Applications —no filing date
78.21 An application for a patent that is filed before the coming-into-force date and that does not have a filing date on the coming-into-force date shall be deemed never to have been filed.
Applications —filing date before October 1, 1989
78.22 An application for a patent whose filing date is before October 1, 1989 shall be dealt with and disposed of in accordance with
(a) the provisions of this Act as they read immediately before October 1, 1989, other than the definition “legal representatives” in section 2, subsections 4(2) and 7(1), sections 15 and 29, paragraph 31(2)(a) and sections 49 to 51; and
(b) the definition “legal representatives” in section 2, subsections 4(2) and 7(1), sections 8.1, 15 and 15.1, paragraph 31(2)(a) and sections 38.1, 49 and 78.2.
2001, c. 10, s. 4
140. Sections 78.4 and 78.5 of the Act are replaced by the following:
Applications —filing date October 1, 1989 to before October 1, 1996
78.4 Subject to sections 78.51 and 78.52, an application for a patent whose filing date is on or after October 1, 1989 but before October 1, 1996 shall be dealt with and disposed of in accordance with
(a) the provisions of this Act, other than the definition “filing date” in section 2, subsection 27(7), sections 27.01, 28 and 28.01 and subsection 28.4(6); and
(b) subsection 27(2) as it read immediately before October 1, 1996.
Applications —filing date October 1, 1996 to before coming-into-force date
78.5 Subject to sections 78.51 and 78.52, an application for a patent whose filing date is on or after October 1, 1996 but before the coming-into-force date shall be dealt with and disposed of in accordance with the provisions of this Act, other than the definition “filing date” in section 2, subsection 27(7), sections 27.01, 28 and 28.01 and subsection 28.4(6).
Abandonment before coming-into-force date
78.51 If an application for a patent was deemed to be abandoned under section 73 as it read immediately before the coming-into-force date, that section 73 applies in respect of that abandonment.
Abandonment— requisition or notice before coming-into-force date
78.52 (1) If, on or after the coming-into-force date, an applicant fails to do any act described in paragraph 73(1)(a), (b), (e) or (f), as those paragraphs read immediately before that date, in respect of a requisition made or notice given, as the case may be, before that date, section 73 as it read immediately before that date applies in respect of any abandonment resulting from the failure.

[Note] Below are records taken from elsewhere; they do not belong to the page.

Relaxed structures: Ni2GeSi

In Ni2GeSi, every Ni atom was replaced by Co or Pt. Each began in the structure of Ni2GeSi, and the atoms and the lattice relaxed within its symmetry.

Pt2GeSi (Pmc21), held on the lattice of Ni2GeSi, relaxed in PBE (VASP):
{"group": "Pmc2_1", "cell": {"a": 3.416, "b": 5.746, "c": 5.293}, "sites": [["Ge", "2a", 0, 0.3332, 0.1661], ["Pt", "2a", 0, 0.0627, 0.5151], ["Pt", "2b", 0.5, 0.4296, 0.4894], ["Si", "2b", 0.5, 0.1675, 0.8294]]}

Relaxed structures: Sb4SSe3Te2

In Sb4SSe3Te2, every Sb atom was replaced by Sc, Ga, In or Bi. Each began in the structure of Sb4SSe3Te2, and the atoms and the lattice relaxed within its symmetry.

Sb4SSe3Te2 (R3m), relaxed in rev-vdW-DF2 (VASP):
{"group": "R3m", "cell": {"a": 4.123, "c": 57.725}, "sites": [["S", "3a", 0, 0, 0.6078], ["Sb", "3a", 0, 0, 0.197], ["Sb", "3a", 0, 0, 0.2976], ["Sb", "3a", 0, 0, 0.7031], ["Sb", "3a", 0, 0, 0.7995], ["Se", "3a", 0, 0, 0.1062], ["Se", "3a", 0, 0, 0.3963], ["Se", "3a", 0, 0, 0.4979], ["Te", "3a", 0, 0, 0.8947], ["Te", "3a", 0, 0, 0.9999]]}

Sc4SSe3Te2 (R3m), relaxed in rev-vdW-DF2 (VASP):
{"group": "R3m", "cell": {"a": 3.918, "c": 57.205}, "sites": [["S", "3a", 0, 0, 0.3874], ["Sc", "3a", 0, 0, 0.1988], ["Sc", "3a", 0, 0, 0.2986], ["Sc", "3a", 0, 0, 0.7019], ["Sc", "3a", 0, 0, 0.805], ["Se", "3a", 0, 0, 0.5015], ["Se", "3a", 0, 0, 0.6092], ["Se", "3a", 0, 0, 0.8886], ["Te", "3a", 0, 0, 0.0001], ["Te", "3a", 0, 0, 0.1091]]}

Ga4SSe3Te2 (R3m), unstable to distortion according to a learned potential, relaxed in rev-vdW-DF2 (VASP):
{"group": "R3m", "cell": {"a": 3.761, "c": 56.855}, "sites": [["Ga", "3a", 0, 0, 0.194], ["Ga", "3a", 0, 0, 0.298], ["Ga", "3a", 0, 0, 0.7032], ["Ga", "3a", 0, 0, 0.7997], ["S", "3a", 0, 0, 0.6121], ["Se", "3a", 0, 0, 0.1112], ["Se", "3a", 0, 0, 0.3919], ["Se", "3a", 0, 0, 0.4989], ["Te", "3a", 0, 0, 0.0007], ["Te", "3a", 0, 0, 0.8904]]}

In4SSe3Te2 (R3m), relaxed in rev-vdW-DF2 (VASP):
{"group": "R3m", "cell": {"a": 4.042, "c": 56.944}, "sites": [["In", "3a", 0, 0, 0.1965], ["In", "3a", 0, 0, 0.2976], ["In", "3a", 0, 0, 0.7033], ["In", "3a", 0, 0, 0.7986], ["S", "3a", 0, 0, 0.6102], ["Se", "3a", 0, 0, 0.1086], ["Se", "3a", 0, 0, 0.3936], ["Se", "3a", 0, 0, 0.4984], ["Te", "3a", 0, 0, 0.0004], ["Te", "3a", 0, 0, 0.8928]]}

Bi4SSe3Te2 (R3m), relaxed in rev-vdW-DF2 (VASP):
{"group": "R3m", "cell": {"a": 4.235, "c": 58.366}, "sites": [["Bi", "3a", 0, 0, 0.2009], ["Bi", "3a", 0, 0, 0.2964], ["Bi", "3a", 0, 0, 0.7029], ["Bi", "3a", 0, 0, 0.8024], ["S", "3a", 0, 0, 0.3928], ["Se", "3a", 0, 0, 0.5021], ["Se", "3a", 0, 0, 0.6034], ["Se", "3a", 0, 0, 0.8942], ["Te", "3a", 0, 0, 0.0002], ["Te", "3a", 0, 0, 0.1047]]}

In4SSe3Te2 (R3m), held on the lattice of Sb4SSe3Te2, relaxed in r2SCAN+D3(BJ) (VASP):
{"group": "R3m", "cell": {"a": 4.088, "c": 58.541}, "sites": [["In", "3a", 0, 0, 0.2001], ["In", "3a", 0, 0, 0.2981], ["In", "3a", 0, 0, 0.7013], ["In", "3a", 0, 0, 0.804], ["S", "3a", 0, 0, 0.387], ["Se", "3a", 0, 0, 0.5016], ["Se", "3a", 0, 0, 0.6095], ["Se", "3a", 0, 0, 0.8884], ["Te", "3a", 0, 0, 0.1101], ["Te", "3a", 0, 0, 0.9998]]}

In4SSe3Te2 (R3m), held on the lattice of Sb4SSe3Te2, relaxed in rev-vdW-DF2 (VASP):
{"group": "R3m", "cell": {"a": 4.123, "c": 57.655}, "sites": [["In", "3a", 0, 0, 0.201], ["In", "3a", 0, 0, 0.2971], ["In", "3a", 0, 0, 0.702], ["In", "3a", 0, 0, 0.8037], ["S", "3a", 0, 0, 0.3885], ["Se", "3a", 0, 0, 0.5017], ["Se", "3a", 0, 0, 0.6076], ["Se", "3a", 0, 0, 0.8902], ["Te", "3a", 0, 0, 0.1086], ["Te", "3a", 0, 0, 0.9996]]}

Abandonment — section 97 of the Patent Rules
(2) If, on or after the coming-into-force date, an applicant fails to do any act described in section 97 of the Patent Rules, as that section read immediately before that date, in respect of a requisition of the Commissioner that was given before that date, section 73 as it read immediately before that date applies in respect of any abandonment resulting from the failure.

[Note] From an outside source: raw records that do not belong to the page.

Relaxed structures: In(101) on Al2O3(0001) (corundum structure)

The metal film is strained to fit the substrate, and the learned potential PET-MAD placed it. DFT then relaxed the substrate's upper half and the film's two nearest planes, with the rest of the film rigid.

The strained film alone (36 In atoms), relaxed in r2SCAN+rVV10:
36
Lattice="9.5042 0 0 -4.7521 8.2309 0 0 0 29.3673" pbc="T T F"
In 2.287 1.165 15.038
In 8.611 1.14 15.136
In 5.482 1.166 15.146
In 3.809 3.865 15.136
In 7.015 3.924 15.138
In 5.423 6.627 15.11
In -0.912 6.691 15.091
In 0.646 3.912 15.197
In 2.251 6.621 15.171
In 3.811 2.058 17.945
In -2.538 7.568 17.888
In 0.654 2.087 17.966
In 6.984 2.104 17.986
In 2.242 4.823 17.995
In 5.397 4.829 17.978
In -0.945 4.855 17.983
In 0.636 7.579 17.962
In 3.819 7.585 17.971
In 0.692 2.126 21.036
In 3.86 2.126 21.036
In 7.028 2.126 21.036
In -0.892 4.87 21.036
In 2.276 4.87 21.036
In 5.444 4.87 21.036
In -2.476 7.614 21.036
In 0.692 7.614 21.036
In 3.86 7.614 21.036
In 0.538 0.208 23.736
In 3.706 0.208 23.736
In 6.874 0.208 23.736
In -1.046 2.952 23.736
In 2.122 2.952 23.736
In 5.29 2.952 23.736
In -2.63 5.696 23.736
In 0.538 5.696 23.736
In 3.706 5.696 23.736

The substrate's slab alone (32 Al and 48 O atoms), relaxed in r2SCAN+rVV10:
80
Lattice="9.5042 0 0 -4.7521 8.2309 0 0 0 29.3673" pbc="T T F"
Al -0.002 2.741 5.5
Al 4.75 2.741 5.5
Al -2.378 6.857 5.5
Al 2.374 6.857 5.5
O 1.569 0.101 5.658
O 6.321 0.101 5.658
O 3.876 1.307 5.658
O 8.628 1.307 5.658
O 1.678 2.702 5.659
O 6.43 2.702 5.659
O -0.807 4.216 5.658
O 3.945 4.216 5.658
O 1.5 5.422 5.658
O 6.252 5.422 5.658
O -0.698 6.817 5.659
O 4.054 6.817 5.659
Al 2.375 4.114 6.536
Al 7.127 4.114 6.536
Al -0.002 8.229 6.536
Al 4.75 8.229 6.536
Al 2.375 1.37 6.803
Al 7.127 1.37 6.803
Al -0.001 5.486 6.803
Al 4.751 5.486 6.803
O 0.735 1.281 7.804
O 5.487 1.281 7.804
O -1.635 2.836 7.804
O 3.117 2.836 7.804
O 0.897 4.111 7.804
O 5.649 4.111 7.804
O -1.641 5.396 7.804
O 3.111 5.396 7.804
O -4.011 6.952 7.804
O 0.742 6.952 7.804
O -1.479 8.226 7.804
O 3.273 8.226 7.804
Al 0 2.744 8.661
Al 4.752 2.744 8.661
Al -2.376 6.859 8.661
Al 2.376 6.859 8.661
Al 0 -0.001 9.115
Al 4.752 -0.001 9.115
Al -2.376 4.115 9.115
Al 2.376 4.115 9.115
O -0.735 1.46 9.988
O 4.017 1.46 9.988
O 1.478 2.749 9.988
O 6.23 2.749 9.988
O -0.745 4.021 9.988
O 4.007 4.021 9.988
O -3.111 5.575 9.988
O 1.641 5.575 9.988
O -0.898 6.864 9.988
O 3.854 6.864 9.988
O -3.121 8.136 9.988
O 1.631 8.136 9.988
Al 2.375 1.371 10.989
Al 7.127 1.371 10.989
Al -0.001 5.486 10.989
Al 4.751 5.486 10.989
Al -0.001 2.743 11.26
Al 4.751 2.743 11.26
Al -2.377 6.858 11.26
Al 2.375 6.858 11.26
O 3.071 0.039 12.133
O 7.823 0.039 12.133
O 0.874 1.434 12.133
O 5.626 1.434 12.133
O 3.18 2.639 12.133
O 7.932 2.639 12.133
O 0.695 4.155 12.133
O 5.447 4.155 12.133
O -1.502 5.549 12.133
O 3.25 5.549 12.133
O 0.804 6.754 12.133
O 5.556 6.754 12.133
Al 2.375 4.114 12.281
Al 7.127 4.114 12.281
Al -0.001 8.23 12.281
Al 4.751 8.23 12.281

The strained film alone (36 In atoms), relaxed in r2SCAN+rVV10:
36
Lattice="9.5042 0 0 -4.7521 8.2309 0 0 0 29.3673" pbc="T T F"
In 1.663 0.917 14.114
In 4.831 0.917 14.114
In 7.999 0.917 14.114
In 0.079 3.66 14.114
In 3.247 3.66 14.114
In 6.415 3.66 14.114
In -1.505 6.404 14.114
In 1.663 6.404 14.114
In 4.831 6.404 14.114
In 0.008 1.791 16.974
In 3.176 1.791 16.974
In 6.344 1.791 16.974
In -1.576 4.535 16.974
In 1.592 4.535 16.974
In 4.76 4.535 16.974
In -3.16 7.278 16.974
In 0.008 7.278 16.974
In 3.176 7.278 16.974
In 1.433 2.613 19.877
In 4.601 2.613 19.877
In 7.769 2.613 19.877
In -0.151 5.357 19.877
In 3.017 5.357 19.877
In 6.185 5.357 19.877
In -1.735 8.1 19.877
In 1.433 8.1 19.877
In 4.601 8.1 19.877
In 1.279 0.695 22.576
In 4.447 0.695 22.576
In 7.615 0.695 22.576
In -0.305 3.439 22.576
In 2.863 3.439 22.576
In 6.031 3.439 22.576
In -1.889 6.182 22.576
In 1.279 6.182 22.576
In 4.447 6.182 22.576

Patents — filing date before October 1, 1989
78.53 Subject to subsection 78.55(2), any matter arising on or after the coming-into-force date, in respect of a patent granted on the basis of an application whose filing date is before October 1, 1989, shall be dealt with and disposed of in accordance with
(a) the provisions of this Act, other than the definitions “claim date”, “filing date” and “request for priority” in section 2, sections 10, 27 to 28.4, 34.1 to 36, 38.2 and 55 and paragraphs 55.11(1)(a) and (b); and
(b) sections 10 and 55 and subsections 61(1) and (3), as they read immediately before October 1, 1989.
Patents — filing date October 1, 1989 to before coming-into-force date
78.54 Subject to subsection 78.55(1) and section 78.56, any matter arising on or after the coming-into-force date in respect of a patent granted on the basis of an application whose filing date is on or after October 1, 1989 but before the coming-into-force date shall be dealt with and disposed of in accordance with the provisions of this Act, other than the definition “filing date” in section 2 and section 28.

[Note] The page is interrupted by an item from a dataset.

Relaxed structures: SiC

Biaxial strain was applied to SiC in the (0001) plane. Positive strain is tensile. The atoms and the rest of the lattice relaxed, so that the only stress is the imposed one.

Application of section 46 — item 31 of Schedule II to Patent Rules
78.55 (1) If the time, not including a period of grace, set out in item 31 of Schedule II to the Patent Rules to pay the applicable fee to maintain the rights accorded by a patent in effect ends before the coming-into-force date, section 46 as it read immediately before the coming-into-force date applies in respect of that fee.
Application of section 46 — item 32 of Schedule II to Patent Rules
(2) If the time, not including a period of grace, set out in item 32 of Schedule II to the Patent Rules to pay the applicable fee to maintain the rights accorded by a patent in effect ends before the coming-into-force date, section 46 as it read immediately before the coming-into-force date applies in respect of that fee.
Non-application of subsection 27.1(4) and section 73.1
78.56 Subsection 27.1(4) and section 73.1 do not apply to a patent that was granted before the coming-into-force date or to a reissued patent if the original patent was granted before that date.
Reissued patents
78.57 For greater certainty, for the purposes of sections 78.53 and 78.54, a reissued patent is considered to be issued on the basis of the original application.
Regulations
78.58 For greater certainty, a regulation made under subsection 12(1) applies to an application for a patent referred to in section 78.22, unless the regulation provides otherwise.
2005, c. 18, s. 2
141. Subsection 78.6(5) of the Act is replaced by the following:
Application
(5) For greater certainty, this section also applies to applications for patents mentioned in section 78.22.